Brand Migration: Navigate the Passage
I guess you’ll have heard about the Versace hotel, the Ferrari laptop, and the Apple cell phone. Yet, had I suggested any one of these products to you fifteen years ago, you might have been forgiven for thinking that a few extravagant typos had made it past the editor. Yet today, we’ve become perfectly used to extreme brand extensions like these.
But, can you go too far? Brands have been stretching their way into such new and unexpected product categories that some product progeny can be impossible to link to their brand parents.
For example, some years ago, Bic (the disposable pen, lighter and shaver brand), decided to migrate into the perfume business by developing cheap disposable scents. The attempt failed in a big way. Consumers couldn’t draw a credible link between the erstwhile stationery manufacturer and the idea of the company supplying a budget perfume. So what about a rich smell?

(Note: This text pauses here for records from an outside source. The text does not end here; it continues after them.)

At the ML-r²SCAN level, the La₂Pt₄CoGe₃(112) surface (P4mm) shows a specific surface energy of 1.07 J m-2.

According to ML-DFT (r2SCAN), Mg$_{2}$PdRh$_{8}$ (No. 123) has an absorption of a small sphere in water (400 to 700 nm) of 10 μm²/μm³. According to ML-DFT (r2SCAN), Y$_{8}$Ga$_{4}$Ni$_{2}$RuS$_{6}$ (No. 12) has a daylight through a 10 nm film of 39 %. At the ML-DFT (r2SCAN) level, BaZn$_{2}$SiAl (No. 119) shows a lowest plasmon of 12 eV. At the ML-DFT (r2SCAN) level, In$_{6}$Ag$_{4}$As$_{3}$ (No. 146) shows a unscreened plasma energy of free electrons of 3.4 eV. According to ML-DFT (r2SCAN), NbMo$_{4}$La$_{3}$ (No. 140) has a width of hyperbolic range of 0.00 eV. At the ML-DFT (r2SCAN) level, Fe$_{4}$GaIrO$_{6}$ (No. 5) shows a hole density of states mass of 6 m_e. According to ML-r²SCAN+rVV10, C22H22CuCl8O4 (P4/mbm) has a cohesive energy of 4.6 eV/atom. According to ML-DFT (r2SCAN), Ba$_{4}$Al$_{3}$Si (No. 25) has a longitudinal sound speed of 3.4 km/s. At the ML-r²SCAN+rVV10 shifted to the HSE06 gap level, C$_{10}$H$_{4}$O$_{9}$Ca$_{2}$ (No. 15) shows a refractive index at long wavelengths of 1.8. According to ML-DFT (r2SCAN), Pt$_{6}$Cu$_{5}$Sb (No. 10) has an interband ε2 (1.5 eV) of 23. According to ML-r²SCAN + spin-orbit coupling, C$_{2}$H$_{10}$PGa (No. 166) has a r2SCAN gap with the coupling of 4.8 eV. At the ML-r²SCAN with HSE06 band edges level, vanadium at the aluminum position in beta-SrAl$_{2}$O$_{4}$ (No. 173) (remark: further charges may be stable) shows a transition level below conduction band (0/-1) of 0.6 eV.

| formula | symmetry | theory | spin polarization P of the electric current [%] |
|---|---|---|---|
| Ti₂MoGa₂ | P4/mbm | ML-DFT (r2SCAN) | 8 |
| Re₃ZnN | Pm-3m | ML-DFT (r2SCAN) | -2 |
| Hf₂ReAl₃ | P6₃/mmc | ML-DFT (r2SCAN) | 5 |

Trump tried this avenue, launching ‘Donald Trump, The Fragrance’, a perfume for the millionaire wannabe. The bid failed and Trump’s men’s scent vanished from the shelves.
The very fascinating fact of the matter is that, to migrate your brand into totally new product categories requires more than the power of your brand alone. Just ask Louis Vuitton. Over the years most of us have become accustomed to linking the brand with everything from clothing, shoes and jewellery to pens and games. The company has managed these multiple successful product migrations by establishing some pretty clever brand alliances, all of which have added the magic dust of brand credibility that’s so necessary to premium-priced goods.
A couple of years ago, Louis Vuitton released its first timepiece collection. A Louis Vuitton fan would recognise the product’s brand origin in a trice, given the irrepressible use of the ‘LV’ monogram. But, as I said a moment ago, the power of the brand alone is not enough to sustain a successful migration. Louis Vuitton had engineered something unheard of until then: they teamed up with another brand to maintain credibility in the timepiece product category which was new to the Louis Vuitton brand.